Mike Critter explains it on his blog here, “Tiny habits. No, like TINY tiny.“
And, which set of tasks from these should you be practicing at a time? The ones you’re bad (relatively worse) at.
Taking this from the essay on deliberate practise, the best way to optimise consistency is to prioritize the things which you’re worse at, or where you can have improvement.
Breaking this down for myself, let’s take the example of the act of writing itself. I started writing by publishing larger articles to publications. These used to be code-heavy articles and so used to take 1-2 months to write, edit and publish. However, I figured out rather than writing for someone else I wanted to write to grow my own audience.

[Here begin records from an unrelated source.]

Cu3ZnGa2 [P4/mmm] by DFT (PBEsol) -> V/N 12.9 A^3/atom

DFT results

Calculations on Ag2SbAsO6 (Imma) with DFT-r2SCAN yield a formation energy of -1.03 eV per atom.
Calculations on RbBaBiF6 (Cc) with r2SCAN+U yield a formation energy of -3.24 eV per atom.
Calculations on YThC2As (Cmcm) with DFT-r2SCAN yield a formation energy of -0.79 eV per atom.
With DFT-r2SCAN, we obtain for LaNiPdP2 (P4/nmm) a formation energy of -1.10 eV per atom.
With DFT-r2SCAN, we obtain for Sc2CI (P63/mmc) a formation energy of -0.90 eV per atom.
Calculations on Fe4Co5 (I4/mmm) with DFT-r2SCAN yield a formation energy of -0.14 eV per atom.
Calculations on KSrMg2SnSi (P4/nmm) with r2SCAN+rVV10 yield a formation energy of -0.38 eV per atom.
Calculations on ZnAl4Se3 (Pmn21) with r2SCAN+rVV10 yield a formation energy of -0.35 eV per atom.
With DFT-HSE06, we obtain for BeSiAs2 (Pmc21) a formation energy of -0.28 eV per atom.
Calculations on Zr2B3Bi (P-3m1) with r2SCAN+rVV10 yield a formation energy of -0.85 eV per atom.
Calculations on Hf3TiGe7TcF32 (Cm) with r2SCAN+rVV10 yield a formation energy of -2.93 eV per atom.
With DFT-r2SCAN, we obtain for half-Heusler ZrNiGe (F-43m) a formation energy of -0.85 eV per atom.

{"compound": "trigonal MgCd₂HgSe₄", "space_group": "No. 156", "method": "PET-OMat-S (machine-learned potential)", "elastic constant C44 [GPa]": 13.79, "Poisson's ratio (Hill average)": 0.346, "longitudinal speed of sound in a polycrystal [km/s]": 3.465, "transverse speed of sound in a polycrystal [km/s]": 1.683, "elastic Debye temperature [K]": 182.4}
{"compound": "trigonal GeSi₁₁", "space_group": "No. 157", "method": "PET-OMAD-S (machine-learned potential)", "elastic constant C44 [GPa]": 40.23, "Poisson's ratio (Hill average)": 0.256, "Vickers hardness (empirical estimate) [GPa]": 7.351, "longitudinal speed of sound in a polycrystal [km/s]": 7.537, "transverse speed of sound in a polycrystal [km/s]": 4.317, "elastic Debye temperature [K]": 524.2}
{"compound": "NbRu4Al3", "space_group": "P4/mmm", "method": "PET-OMAD-S (machine-learned potential)", "elastic constant C44 [GPa]": 108.4, "Poisson's ratio (Hill average)": 0.290, "longitudinal speed of sound in a polycrystal [km/s]": 6.348, "transverse speed of sound in a polycrystal [km/s]": 3.453, "elastic Debye temperature [K]": 478.9}
{"compound": "tetragonal FeCu₈", "space_group": "No. 139", "method": "EAM (force field)", "elastic constant C44 [GPa]": 74.28, "Poisson's ratio (Hill average)": 0.354, "longitudinal speed of sound in a polycrystal [km/s]": 4.720, "transverse speed of sound in a polycrystal [km/s]": 2.245, "elastic Debye temperature [K]": 329.7}
{"compound": "cubic Hf₃Sn", "space_group": "No. 221", "method": "DFT-r2SCAN", "elastic constant C44 [GPa]": 90.41, "Poisson's ratio (Hill average)": 0.292, "longitudinal speed of sound in a polycrystal [km/s]": 3.919, "transverse speed of sound in a polycrystal [km/s]": 2.124, "elastic Debye temperature [K]": 254.0}
{"compound": "YTiNbIr2", "space_group": "I-4m2", "method": "PET-OMAD-S (machine-learned potential)", "elastic constant C44 [GPa]": 35.87, "Poisson's ratio (Hill average)": 0.371, "longitudinal speed of sound in a polycrystal [km/s]": 4.552, "transverse speed of sound in a polycrystal [km/s]": 2.060, "elastic Debye temperature [K]": 257.6}
{"compound": "Hf3GaC2", "space_group": "P63/mmc", "method": "PET-MAD-S 1.6 (machine-learned potential)", "elastic constant C44 [GPa]": 126.2, "Poisson's ratio (Hill average)": 0.196, "longitudinal speed of sound in a polycrystal [km/s]": 5.285, "transverse speed of sound in a polycrystal [km/s]": 3.250, "elastic Debye temperature [K]": 433.8}
{"compound": "tetragonal CsFe₂Bi₂", "space_group": "No. 139", "method": "PET-OMat-S (machine-learned potential)", "elastic constant C44 [GPa]": 23.83, "Poisson's ratio (Hill average)": 0.274, "longitudinal speed of sound in a polycrystal [km/s]": 2.815, "transverse speed of sound in a polycrystal [km/s]": 1.570, "elastic Debye temperature [K]": 173.4}
{"compound": "rhombohedral Rh₃Co₂", "space_group": "No. 166", "method": "MACE-MPA-0 (machine-learned potential)", "elastic constant C44 [GPa]": 107.4, "Poisson's ratio (Hill average)": 0.282, "longitudinal speed of sound in a polycrystal [km/s]": 6.174, "transverse speed of sound in a polycrystal [km/s]": 3.399, "elastic Debye temperature [K]": 477.5}
{"compound": "rhombohedral barium silicofluoride", "space_group": "No. 148", "method": "PET-MAD-S 1.6 (machine-learned potential)", "elastic constant C44 [GPa]": 16.19, "Poisson's ratio (Hill average)": 0.249, "longitudinal speed of sound in a polycrystal [km/s]": 3.420, "transverse speed of sound in a polycrystal [km/s]": 1.977, "elastic Debye temperature [K]": 274.2}
{"compound": "trigonal RbNaAg₂Te₂", "space_group": "No. 164", "method": "PET-MAD-S 1.6 (machine-learned potential)", "elastic constant C44 [GPa]": 11.93, "Poisson's ratio (Hill average)": 0.264, "longitudinal speed of sound in a polycrystal [km/s]": 2.887, "transverse speed of sound in a polycrystal [km/s]": 1.635, "elastic Debye temperature [K]": 174.3}
{"compound": "MgHf2B6", "space_group": "P6/mmm", "method": "PET-OMat-S (machine-learned potential)", "elastic constant C44 [GPa]": 190.3, "Poisson's ratio (Hill average)": 0.139, "longitudinal speed of sound in a polycrystal [km/s]": 7.630, "transverse speed of sound in a polycrystal [km/s]": 4.940, "elastic Debye temperature [K]": 752.2}
{"compound": "hexagonal LiGaC", "space_group": "No. 194", "method": "PET-OMAD-S (machine-learned potential)", "elastic constant C44 [GPa]": 22.08, "Poisson's ratio (Hill average)": 0.264, "longitudinal speed of sound in a polycrystal [km/s]": 5.951, "transverse speed of sound in a polycrystal [km/s]": 3.371, "elastic Debye temperature [K]": 483.9}
{"compound": "tetragonal AgIn₅", "space_group": "No. 123", "method": "PET-OMAD-S (machine-learned potential)", "elastic constant C44 [GPa]": 5.30, "Poisson's ratio (Hill average)": 0.435, "longitudinal speed of sound in a polycrystal [km/s]": 2.604, "transverse speed of sound in a polycrystal [km/s]": 0.882, "elastic Debye temperature [K]": 104.1}
{"compound": "tetragonal Zr₄MoN₄", "space_group": "No. 87", "method": "PET-OMAD-S (machine-learned potential)", "elastic constant C44 [GPa]": 103.4, "Poisson's ratio (Hill average)": 0.272, "longitudinal speed of sound in a polycrystal [km/s]": 6.980, "transverse speed of sound in a polycrystal [km/s]": 3.904, "elastic Debye temperature [K]": 558.4}
{"compound": "NbCr3C4", "space_group": "Pm-3m", "method": "DFT-PBEsol", "elastic constant C44 [GPa]": 107.5, "largest spin moment on one atom [μB]": 1.303, "magnetocrystalline anisotropy (positive for an easy axis) [meV/atom]": 0.000, "magnetocrystalline anisotropy per volume (positive for an easy axis) [MJ/m³]": 0.000, "orbital moment of the most magnetic element [μB]": -0.016, "Poisson's ratio (Hill average)": 0.257}
{"compound": "rhombohedral Y₆MoO₁₂", "space_group": "No. 148", "method": "MACE-MPA-0+D3(BJ) (machine-learned potential)", "elastic constant C44 [GPa]": 68.42, "Poisson's ratio (Hill average)": 0.305, "longitudinal speed of sound in a polycrystal [km/s]": 6.592, "transverse speed of sound in a polycrystal [km/s]": 3.489, "elastic Debye temperature [K]": 485.4}
{"compound": "tetragonal W₃Cr₂", "space_group": "No. 123", "method": "PET-OMat-S (machine-learned potential)", "elastic constant C44 [GPa]": 107.7, "Poisson's ratio (Hill average)": 0.304, "longitudinal speed of sound in a polycrystal [km/s]": 5.358, "transverse speed of sound in a polycrystal [km/s]": 2.843, "elastic Debye temperature [K]": 389.1}
{"compound": "BaLaO6I", "space_group": "P312", "method": "SevenNet-0 (machine-learned potential)", "elastic constant C44 [GPa]": 26.15, "Poisson's ratio (Hill average)": 0.320, "longitudinal speed of sound in a polycrystal [km/s]": 4.505, "transverse speed of sound in a polycrystal [km/s]": 2.316, "elastic Debye temperature [K]": 293.0}
{"compound": "ZrTiFe2Ir2Ga2", "space_group": "P-4m2", "method": "PET-OMat-S (machine-learned potential)", "elastic constant C44 [GPa]": 97.78, "Poisson's ratio (Hill average)": 0.296, "longitudinal speed of sound in a polycrystal [km/s]": 5.279, "transverse speed of sound in a polycrystal [km/s]": 2.840, "elastic Debye temperature [K]": 388.8}
{"compound": "tetragonal CuGaBr₄", "space_group": "No. 82", "method": "PET-MAD-S 1.6 (machine-learned potential)", "elastic constant C44 [GPa]": 12.61, "Poisson's ratio (Hill average)": 0.229, "longitudinal speed of sound in a polycrystal [km/s]": 2.261, "transverse speed of sound in a polycrystal [km/s]": 1.340, "elastic Debye temperature [K]": 142.6}
{"compound": "trigonal GaB₂NP₂", "space_group": "No. 156", "method": "SevenNet-0 (machine-learned potential)", "elastic constant C44 [GPa]": 31.66, "Poisson's ratio (Hill average)": 0.344, "Vickers hardness (empirical estimate) [GPa]": 6.381, "longitudinal speed of sound in a polycrystal [km/s]": 6.805, "transverse speed of sound in a polycrystal [km/s]": 3.316, "elastic Debye temperature [K]": 483.8}
{"compound": "trigonal W₂Ru₇Ni", "space_group": "No. 156", "method": "SevenNet-0 (machine-learned potential)", "elastic constant C44 [GPa]": 30.16, "Poisson's ratio (Hill average)": 0.446, "longitudinal speed of sound in a polycrystal [km/s]": 4.821, "transverse speed of sound in a polycrystal [km/s]": 1.504, "elastic Debye temperature [K]": 210.6}
{"compound": "trigonal ZrTiC₂", "space_group": "No. 164", "method": "PET-OMat-S (machine-learned potential)", "elastic constant C44 [GPa]": 164.9, "Poisson's ratio (Hill average)": 0.209, "longitudinal speed of sound in a polycrystal [km/s]": 8.731, "transverse speed of sound in a polycrystal [km/s]": 5.296, "elastic Debye temperature [K]": 768.6}
{"compound": "tetragonal NbZn₂Tl", "space_group": "No. 123", "method": "PET-MAD-S 1.6 (machine-learned potential)", "elastic constant C44 [GPa]": 72.95, "Poisson's ratio (Hill average)": 0.288, "longitudinal speed of sound in a polycrystal [km/s]": 4.214, "transverse speed of sound in a polycrystal [km/s]": 2.300, "elastic Debye temperature [K]": 295.8}
{"compound": "tetragonal Nb₅Ir₄Pd", "space_group": "No. 123", "method": "MACE-MPA-0 (machine-learned potential)", "elastic constant C44 [GPa]": 103.0, "Poisson's ratio (Hill average)": 0.318, "longitudinal speed of sound in a polycrystal [km/s]": 5.206, "transverse speed of sound in a polycrystal [km/s]": 2.689, "elastic Debye temperature [K]": 353.8}
{"compound": "rhombohedral LiSc₄Co₂", "space_group": "No. 166", "method": "PET-OMat-S (machine-learned potential)", "elastic constant C44 [GPa]": 30.33, "Poisson's ratio (Hill average)": 0.384, "longitudinal speed of sound in a polycrystal [km/s]": 4.943, "transverse speed of sound in a polycrystal [km/s]": 2.147, "elastic Debye temperature [K]": 275.4}
{"compound": "tetragonal TiMnPt₂", "space_group": "No. 123", "method": "PET-OMat-S (machine-learned potential)", "elastic constant C44 [GPa]": 137.7, "Poisson's ratio (Hill average)": 0.247, "longitudinal speed of sound in a polycrystal [km/s]": 4.838, "transverse speed of sound in a polycrystal [km/s]": 2.804, "elastic Debye temperature [K]": 382.1}
{"compound": "InGa5AsBi5", "space_group": "P3m1", "method": "PET-MAD-S 1.6 (machine-learned potential)", "elastic constant C44 [GPa]": 22.56, "Poisson's ratio (Hill average)": 0.262, "longitudinal speed of sound in a polycrystal [km/s]": 3.349, "transverse speed of sound in a polycrystal [km/s]": 1.903, "elastic Debye temperature [K]": 199.6}
{"compound": "tetragonal ScS₄", "space_group": "No. 124", "method": "DFT-PBEsol", "elastic constant C44 [GPa]": 24.99, "Poisson's ratio (Hill average)": 0.212, "longitudinal speed of sound in a polycrystal [km/s]": 5.860, "transverse speed of sound in a polycrystal [km/s]": 3.543, "elastic Debye temperature [K]": 435.3}
{"compound": "trigonal ZrMoN₂", "space_group": "No. 156", "method": "PET-OMat-S (machine-learned potential)", "elastic constant C44 [GPa]": 137.9, "Poisson's ratio (Hill average)": 0.402, "longitudinal speed of sound in a polycrystal [km/s]": 6.471, "transverse speed of sound in a polycrystal [km/s]": 2.615, "elastic Debye temperature [K]": 395.3}
{"compound": "trigonal Hf₄TiS₅Se₅", "space_group": "No. 156", "method": "SevenNet-0+D3(BJ) (machine-learned potential)", "elastic constant C44 [GPa]": 13.59, "Poisson's ratio (Hill average)": 0.262}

The first problem was that writing articles weekly was difficult for me. So, I initially started with writing an article every 2 weeks, I could pick up ideas throughout the week, experiment with them a bit and then write at the end of 2 weeks.
However, for a newsletter (which is what I’m aiming at growing), a weekly model makes more sense to keep your readers engaged, and also keep your writing muscles trained. My problem with writing weekly was that I couldn’t find the words to think about at the end of the week, when you are generally in a relaxed mood and might only be in the mood of chilling. (There are benefits of not ending your week with “nothing”, as explained by patio11 here.)
So, to break this habit down, I currently write only 200 words every day. This is a tiny enough habit that by the time I’m done with 200 words, I already have the next 200 words thought of, and they just flow onto the page.
I also automatically stopped procrastinating when I tried to achieve only the bare minimum every day.
The other way to stop procrastinating is turning off the internet, which no-one tells you about. – @hipreetam93
And so, that’s how I’m applying consistency for writing.
How is it a moat?
Just look at everyone you admire, or look at the people who’re good in a field, and research their history 🙂
Anyways, go out there, make mistakes of ambitions not of sloth, and finish your damn business EVERY SINGLE DAY.